Following the lead of the United States, many countries around the world have established REIT regimes during the last 40-plus years. The same attributes that have driven the growth of REITs in the U.S. - diversification, dividends, transparency, liquidity and performance - are fueling the growth of publicly traded real estate throughout the world.

Countries that have adopted REIT-like structures range from established financial environments, such as the United Kingdom and Japan, to emerging markets like Taiwan and Malaysia. The most comprehensive index for the REIT and global listed property market is the FTSE EPRA/NAREIT Global Real Estate Index Series, which was created jointly by the index provider FTSE Group, NAREIT and the European Public Real Estate Association (EPRA). The index is used by a variety of institutional investors, money managers and funds to manage real estate investment on a global basis. The Global Index Series contains the Developed Markets indices and the Emerging Markets indices (launched in January 2009). View the FTSE EPRA/NAREIT Global Real Estate Index daily returns.

At the end of July 2012, the FTSE EPRA/NAREIT Developed Market Real Estate Index consisted of 286 companies spread across 20 countries, representing an aggregate equity market capitalization of $921 billion. The FTSE EPRA/NAREIT Emerging Markets indices provides investors with a diverse representation of 126 publicly traded equity REITs and listed property companies representing an aggregate equity market capitalization of $113 billion from 17 emerging markets across the Americas, Europe, the Middle East, Africa and Asia.

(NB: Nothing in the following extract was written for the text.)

Calculated properties

Calculations on an N atom (bonded to 1 Al at 1.89 Å and 3 Ga at 1.95 to 1.96 Å; 5.9 Å into the Al0.25Ga0.75N from the interface at the N face (000-1) of Al0.25Ga0.75N) in a stack of Si3N4 on the polar planes of Al0.25Ga0.75N with HSE06 ΔSCF (remark: atoms' shifts narrowly missed their lab check; one small model of the interface) yield a N 1s CLS vs. mean BE inside Al0.25Ga0.75N of -0.01 eV. With r²SCAN with spin–orbit coupling + Boltzmann transport with a constant relaxation time, we obtain for LuZnSn2 [#129] (relaxed using the r2SCAN functional) (remark: the same calculation in r2SCAN missed its lab check on Hall coefficients for a constant mean free path) a weak-field ordinary Hall coefficient at 295 K with the magnetic field along the a axis of -0.125 ×10⁻¹⁰ m³/C, an ordinary weak-field Hall coefficient at 295 K with the field along the c axis (negative for electron-like carriers) of 0.301 ×10⁻¹⁰ m³/C and a direction-averaged ordinary low-field Hall coefficient R_H at 295 K (negative for electrons) of 0.017 ×10⁻¹⁰ m³/C. With PBEsol on rescaled r²SCAN geometries (VASP), we obtain for As vacancy at the intrinsic (111) stacking fault of indium arsenide (InAs) [#216] (q = +1) (remark: not checked against measurements; uncertain by about 0.005 eV from the potential step across the fault) a dopant segregation energy at the site closest to the fault plane, taken from the side of the polar fault with the lower dopant energy, negative values meaning segregation is favored of -0.029 eV and a dopant segregation energy at the most favorable site near the fault, taken from the side of the polar fault with the lower dopant energy, negative values meaning segregation is favored of -0.034 eV. With r²SCAN+rVV10, we obtain for the reaction Si-O + H2O → Si-OH + H-O of one molecule with one Si-O bond in amorphous SiO2 with one OH group per six Si atoms (Si36O75H6 model) (at the top of the reaction barrier for one typical 1.62 Å bond, first shell of attacked Si: 4 O, of departing O: 2 Si, starting angle at O 142°) (remark: the glass is a bond-switching model) an imaginary normal-mode frequency with the remainder of the glass matrix immobilized of 621 1/cm, a Si–O distance for the scissile bond (attacked to departing atom) of 1.92 Å, an interatomic distance from the attacked Si center to the O of the reacting molecule of 1.88 Å, a distance between the attacking molecule's oxygen and the transferring hydrogen of 1.18 Å and a distance d(O–H) between the leaving and transferred atoms of 1.22 Å. Calculations on AlN:Mg,O (rock salt, Mg cation fraction 8.33%, O anion fraction 8.33%) (cell and ions relaxed to zero stress, single Al44Mg4N44O4 SQS cell) with r²SCAN+rVV10 yield an average effective coordination number of Al of 6.0, an average bond length of Al of 2.018 Å, an average effective coordination number of Mg of 6.0, an average bond length of Mg of 2.092 Å, an average effective coordination number of N of 6.0 and an average bond length of N of 2.019 Å. With PBEsol ΔSCF on r²SCAN+rVV10 geometries, we obtain for a Cl atom (bonded to O of the surface) of reacted Cl2 (split into Cl (on O) and Cl (on Al)) on Al2O3(0001) (α phase, clean surface) (adsorbate coverage of 0.73 per nm²) (remark: its lab check passed, but had no case like this; other products may be lower; less sure, as electrons probably drifted into a level that the hole pulls down) a Cl 2p3/2 binding energy (referenced to the vacuum level of the adsorbate-free surface, calibrated to one measured line) of 205.13 eV. With DFT (r2SCAN), we obtain for a suspended (100)-oriented film, 0.72 nm in thickness, of copper (Cu) [#225] (4 monolayers) a DOS at E_F of 0.327 states/(eV atom). With r²SCAN+rVV10, we obtain for Cd adatom on a free-standing 1T-PtSe2 monolayer containing a single top-layer Se vacancy (initial adsorption site, atom arriving from below) (remark: this method missed its lab check) a Δz from the sheet mid-plane (positive upward) of -3.29 Å. Calculations on Sn-O bond breaking by H3PO4(aq) in SnO2 modeled as a Sn(OH)3-OSn(OH)3 cluster (3 additional explicit water molecules, 1 M etchant, alternative to the lowest pathway found, incoming group binds to the metal first) with LC-ωPBE-D3(BJ)/SMD//B3LYP-D4 (remark: this method missed its lab check; the metal has fewer neighbors than in many solids, so may react far more easily than its film; the metal may hold too few waters; ωB97M-V's barriers on metals are below measured ones; forms with a further bridge, which can be much lower, were left out) yield an overall free-energy barrier ΔG‡ (25 °C, largest climb from the reactants or any earlier minimum) of 44.5 kJ mol⁻¹. Calculations on random substitution of carbon by nitrogen in tantalum carbide (TaC) [#225] (concentration 6% on the carbon sublattice, 2.9 per 100 sites overall) with DFT (PBEsol) yield a root-mean-square displacement of atoms from their ideal lattice positions of 0.02 Å and a largest principal strain against the perfect crystal at equal volume (in any cell, uncertain by up to 2 points) of 0.2 %. Calculations on the gas-phase ion-pair formation e⁻ + IrCp(CO)(PMe3) → IrCp(PMe3)⁻ + CO⁺ + e⁻ with ωB97M-V//ωB97X-D3(BJ) (remark: not checked against measurements) yield a 0 K thermochemical limit for the reaction of 16.54 eV. With TASK, we obtain for interstitial H atom in the vicinity of the a-HfO2/a-Al2O3 interface (depth of 0.8 Å in amorphous Al2O3 from interface 2, 1 O neighbor(s) in charge state +1, 2 Hf neighbor(s) in charge state -1) (remark: one site in one model; not converged with the cell's size; its depth differs with its charge; the same calculation in HSE06 missed its lab check) an E_t − E_v (+1/-1), a-HfO2 of 2.91 eV. With PBE0-D3(BJ)//ωB97X-D3(BJ), we obtain for the gas-phase reaction of AlF3 with (CH3)2NNH2 to form Al(CH3N(CH3)NH)F2 by proton transfer and HF elimination an enthalpy change from reactants to products at 298 K of 52.2 kJ mol⁻¹. Calculations on the reaction Ni(cyclo[CCHCHCHCH])(Cp)* → Ni(Cp)* + cyclo[CCHCHCHCH]* on Ni(111) with optB88-vdW//rev-vdW-DF2 (remark: the same calculation in rev-vdW-DF2 missed its lab check; no saddle, and the path may rise further) yield an E_max(proposed path) − E(adsorbed reactant) of 0.88 eV. Calculations on aluminum replacing one cobalt atom in the outermost layer of the (110) surface of CoSi2 terminated by cobalt and silicon with rev-vdW-DF2 (remark: this method missed its lab check on pure metals) yield a formation energy of substitutional Al on the Co site, referenced to solid Al and ferromagnetic solid Co of 0.60 eV and a segregation energy ΔE_seg referenced to a like site 3.8 Å beneath the surface (negative values favour this site) of -1.77 eV. Calculations on a C vacancy near the interface of SiO2 on 4H-SiC(11-20) (4-fold Si-coordinated site in 4H-SiC, 2.2 Å away from interface 2) with hybrid DFT (HSE06) (remark: one site in one model) yield a net spin magnetic moment in charge state -2 of 0.00 μ_B and a closest Si–Si distance across the vacancy at charge -2 of 2.44 Å. Calculations on the reaction Ru(tmm)(CO)3 → Ru(tmm)(CO)2* + CO (Ru(tmm)(CO)3 = tricarbonyl(trimethylenemethane)ruthenium) on OH-terminated a-MoO3 (4.1 OH/nm²) as a model for molybdenum native oxide (1.46 nm² slab cell, gas phase at 10 Pa) with transition-state theory on r²SCAN+rVV10 (remark: this method missed its lab check on sticking probabilities; a lower path may exist; its electronic state is in doubt; may be too low, as electrons probably enter the slab's coarsely sampled conduction band; one patch of a glass that a learned potential made; with estimated vibrations) yield a log10 of the net rate per site in s⁻¹ at 150 °C, ignoring competing reactions of -14.4, a log10 of the net rate per site in s⁻¹ at 250 °C, ignoring competing reactions of -11.7, a log10 of the net rate per site in s⁻¹ at 350 °C, ignoring competing reactions of -9.8 and a log10 of the net rate per site in s⁻¹ at 450 °C, ignoring competing reactions of -8.5. With optB88-vdW//r²SCAN+rVV10, we obtain for the reaction O-H* + HfCp2Cl2 → O-Hf(C5H5)Cl2* + CpH (HfCp2Cl2 = dichlorobis(cyclopentadienyl)hafnium) at a full inhibitor layer of acetic acid (bound by AcOH + OH* → C2H3O2* + H2O; 3.4 per nm²) on amorphous SiO2 with 4.1 OH per nm² (1.45 nm² cell) (remark: not checked against measurements; one patch of a glass that a learned potential made; the slab has a lower form) a ΔE, separated reactants → separated products of -0.42 eV. With ωB97M-V//ωB97X-D3(BJ), we obtain for removal of one neutral fluorine atom from gaseous WF2Cl⁻ to leave WFCl⁻ (remark: not checked against measurements; a ground state's spin is unsure) a ΔE of dissociation at 0 K of 5.17 eV. With r²SCAN-D4//ωB97X-D3(BJ), we obtain for the reactant complex of the gas-phase reaction MoOCl4 + Si(O)(OSiH3)2 → MoO(OSiCl(OSiH3)2)Cl3 (singlet; second reactant: a molecular model of a silanone, which is an Si=O; surface modeled: silica) (remark: not checked against measurements) a ΔH_298 with respect to the isolated reactants of -67.4 kJ mol⁻¹. Calculations on rock-salt scandium antimonide [#225] (relaxed using the r2SCAN functional) with DFT (r2SCAN) (remark: without dispersion, so weakly bound layers or chains may lie too far apart) yield a resistivity–mean free path product, constant-λ approximation of 49.7 ×10⁻¹⁶ Ω m². With PBEsol ΔSCF on r²SCAN+rVV10 geometries, we obtain for a Ge atom (in Cl3Ge; bonded to 3 Cl, and to Ge of the surface) of reacted GeCl4 (split into Cl3Ge (on Ge) and Cl (on Si)) on Si0.5Ge0.5(100)-(2×1), with one H on each dimer atom (coverage 0.82 per nm²) (remark: not checked against measurements; one random arrangement of the alloy; a 3p hole stands in for the 3d one; other products may be lower) a ΔBE(Ge 3d5/2) vs. gas-phase GeCl4 (reference Ge bonded to 4 Cl) of -3.51 eV. Calculations on a single gas-phase pair of neutral P and Ag atoms (state: lowest found, energy reference: free atoms) with scalar-relativistic CCSD(T) (remark: not checked against measurements) yield an interaction potential at an internuclear distance of 0.6 Å of 747.7 eV, an interaction potential at an internuclear distance of 0.7 Å of 458.0 eV, an interaction potential at an internuclear distance of 0.8 Å of 284.0 eV, an interaction potential at an internuclear distance of 0.9 Å of 171.4 eV, an interaction potential at an internuclear distance of 1 Å of 104.5 eV and an interaction potential at an internuclear distance of 1.1 Å of 64.79 eV. With harmonic transition-state theory on r²SCAN+rVV10//rev-vdW-DF2, we obtain for the dissociation of adsorbed MoOCl4 into adsorbed MoCl4 and O on NH-precovered Mo(110) (5.3 NH per nm²) (surface cell area 1.12 nm²) (remark: the same calculation in rev-vdW-DF2 missed its lab check on clean surfaces' barriers; the layer rearranges into a higher form than its reference, and a lower one may exist; a pose with a barely broken bond is lower; an adsorbed state may be short-lived; it may split as it lands; may be too fast, as any rise to the separated fragments isn't counted) a log10 of the forward rate constant in s⁻¹ at 200 °C of 11.3, a log10 of the forward rate constant in s⁻¹ at 300 °C of 11.5 and a log10 of the forward rate constant in s⁻¹ at 400 °C of 11.6. Calculations on the reaction Cl* + H* → HCl(g) (recombinative desorption) at the two atoms of one dimer (Si-Cl and Si-H) on otherwise clean Si0.75Ge0.25(001)-2×1 (2.41 nm² cell) with HSE06-D3(BJ)//r²SCAN+rVV10 (remark: not checked against measurements; one random arrangement of the alloy; the surface rearranged as it relaxed) yield an energy change of reaction, final state = separated products of 2.80 eV, an energy of reaction to the adsorbed products (desorption not included) of 2.38 eV and a desorption energy of the volatile product of 0.42 eV. Calculations on H at the O position in magnesium oxide (MgO) [#225] (charge +1, defect conc. 1E20 cm-3, w/o free-carrier scattering) with r²SCAN + T-matrix and Boltzmann transport (remark: this method missed its lab check on dopants that give free carriers) yield a lattice thermal conductivity at 300 K with defect scattering from the mass difference only of 53.1 W m-1 K-1. With HSE06 (relaxed in HSE06), we obtain for the F dopant at the O site of amorphous In-Zn-O with cation ratio In:Zn = 2:1 (O site whose first shell was In (2.09, 2.22, 2.25 Å) and Zn (2.47 Å), electron chemical potential at the CBM, atomic chemical potentials set by ½F2 and ½O2) (remark: a learned potential made the glass; not checked against measurements; one site in one model; includes a lasting rearrangement of the glass) a formation energy at charge +1 of -1.68 eV. With DD-PBE0 on r²SCAN geometries, we obtain for an extra Ga atom in amorphous AlN (mean over cells' lowest sites) (remark: not checked against measurements; a learned potential made the glass) a (+1/+3) transition level above the valence band of 1.74 eV. Calculations on the gas-phase dissociation Ni(MeCp) → Ni + MeCp with PBE0-D3(BJ)//ωB97X-D3(BJ) (remark: not checked against measurements) yield a 0 K bond dissociation energy of 2.55 eV. With r²SCAN+rVV10//rev-vdW-DF2, we obtain for the reaction CHCHCHC* → CCHCHC* + H* on Ir(211) (remark: not checked against measurements) a reaction energy for separately adsorbed reactants and products of -0.11 eV. Calculations on SiN adsorbed on Ni-terminated δ-Ni2Si(100) (axes b < a < c) with rev-vdW-DF2 yield a d_min(N–Si), adsorbate N to surface Si of 1.73 Å, a d_min(N–Ni), adsorbate N to surface Ni of 1.93 Å, a d_min(Si–Ni), adsorbate Si to surface Ni of 2.23 Å, a nearest-neighbor distance from adsorbate Si to surface Si of 2.72 Å and a N–Si bond length in the adsorbate of 1.71 Å. Calculations on an O atom (bonded to 1 In and 3 Zn; 3.89 Å from the defect) at an O vacancy holding one H (charge +1; as H on metal; the missing O was bonded to 1 In and 3 Zn; nearest metals Zn at 1.7 Å, In at 2.1 Å, Zn at 2.2 Å, Zn at 2.5 Å and Zn at 3.1 Å) in non-crystalline In-Zn oxide of metal composition In:Zn = 1:3 with LAK on r²SCAN geometries (remark: such values missed their lab check; a learned potential made the glass) yield a C_Q(¹⁷O) of 2.46 MHz.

This expansion of publicly traded commercial real estate worldwide has left investors with an ever-growing set of opportunities to further diversify their portfolios. For example, monthly total returns from January 1991 through July 2012 show that global equity REITs have demonstrated lower correlation to the Wilshire Total Market index than the vast majority of global equity investments.
Like U.S. REITs, global listed real estate has proven to provide an attractive mix of diversification and risk-adjusted performance. From 1991 through July 2012 both domestic and foreign REITs demonstrated a combination of high Sharpe ratios (that is, strong risk-adjusted returns) and low correlation with the broader market (that is, diversification power) that few equity investments could match. This suggests that a well-balanced, strong-performing investment portfolio should dedicate a significant allocation to global real estate, including U.S. REITs.